| SELECTED PASSAGE |
Metadata-Version: 2.0
Name: floscraper
Version: 0.2.0
Summary: Simple webscraper built on top of requests and beautifulsoup
Home-page: https://github.com/the01/python-floscraper
Author: the01
Author-email: jungflor@gmail.com
License: MIT License
Description-Content-Type: UNKNOWN
Keywords: floscrapper scraping web cache requests beautifulsoup
Platform: UNKNOWN
Classifier: Development Status :: 4 - Beta
Classifier: Intended Audience :: Developers
Classifier: License :: OSI Approved :: MIT License
Classifier: Natural Language :: English
Classifier: Programming Language :: Python :: 2
Classifier: Programming Language :: Python :: 2.7
Requires-Dist: wheel (>=0.30.0)
Requires-Dist: flotils (<0.4.0,>=0.3.5a0)
Requires-Dist: python-dateutil (<2.7,>=2.6.1)
Requires-Dist: beautifulsoup4 (<4.7,>=4.6.0)
Requires-Dist: chardet (<4.0,>=3.0.4)
Requires-Dist: portalocker (<1.1,>=0.5.5)
Requires-Dist: requests (<3.0,>=2.18.4)
Requires-Dist: requests-toolbelt (<0.9,>=0.8)
Requires-Dist: html2text (>=2017.10.4)

FLOSCRAPER
##########

Some basic webscraper I use in many projects.

| HOW TO COMPLETE THIS TASK |
Using the floscraper package metadata, explain in one or two sentences why version 3.0 of requests would not satisfy the listed requirement.

| EXTRACTED INFORMATION |
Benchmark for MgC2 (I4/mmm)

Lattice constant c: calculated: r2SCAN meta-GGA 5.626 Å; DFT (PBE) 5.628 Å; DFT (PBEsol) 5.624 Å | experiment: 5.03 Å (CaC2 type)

...

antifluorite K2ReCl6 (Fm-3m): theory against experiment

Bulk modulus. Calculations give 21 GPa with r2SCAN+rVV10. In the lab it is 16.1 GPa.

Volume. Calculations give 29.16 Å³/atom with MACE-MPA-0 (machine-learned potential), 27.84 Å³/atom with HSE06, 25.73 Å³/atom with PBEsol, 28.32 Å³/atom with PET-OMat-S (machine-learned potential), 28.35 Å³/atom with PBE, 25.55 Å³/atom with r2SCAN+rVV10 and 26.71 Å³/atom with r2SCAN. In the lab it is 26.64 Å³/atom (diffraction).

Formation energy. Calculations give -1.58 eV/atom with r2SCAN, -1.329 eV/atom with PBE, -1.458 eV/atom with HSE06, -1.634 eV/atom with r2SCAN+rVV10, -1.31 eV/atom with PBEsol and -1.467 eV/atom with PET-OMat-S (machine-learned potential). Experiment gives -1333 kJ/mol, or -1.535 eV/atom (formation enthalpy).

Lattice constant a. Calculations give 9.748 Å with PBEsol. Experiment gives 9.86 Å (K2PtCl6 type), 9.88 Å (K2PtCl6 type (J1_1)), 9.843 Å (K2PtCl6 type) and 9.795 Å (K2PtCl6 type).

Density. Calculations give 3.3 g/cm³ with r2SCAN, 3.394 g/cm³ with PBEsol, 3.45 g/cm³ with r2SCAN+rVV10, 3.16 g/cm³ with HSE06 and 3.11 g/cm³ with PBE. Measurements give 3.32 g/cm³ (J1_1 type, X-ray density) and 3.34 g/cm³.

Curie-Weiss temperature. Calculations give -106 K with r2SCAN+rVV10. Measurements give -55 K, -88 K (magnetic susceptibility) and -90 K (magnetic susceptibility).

| EXERCISE ANSWER |
The metadata requires requests to be at least version 2.18.4 and lower than 3.0. Version 3.0 is not lower than 3.0, so it falls outside the permitted range.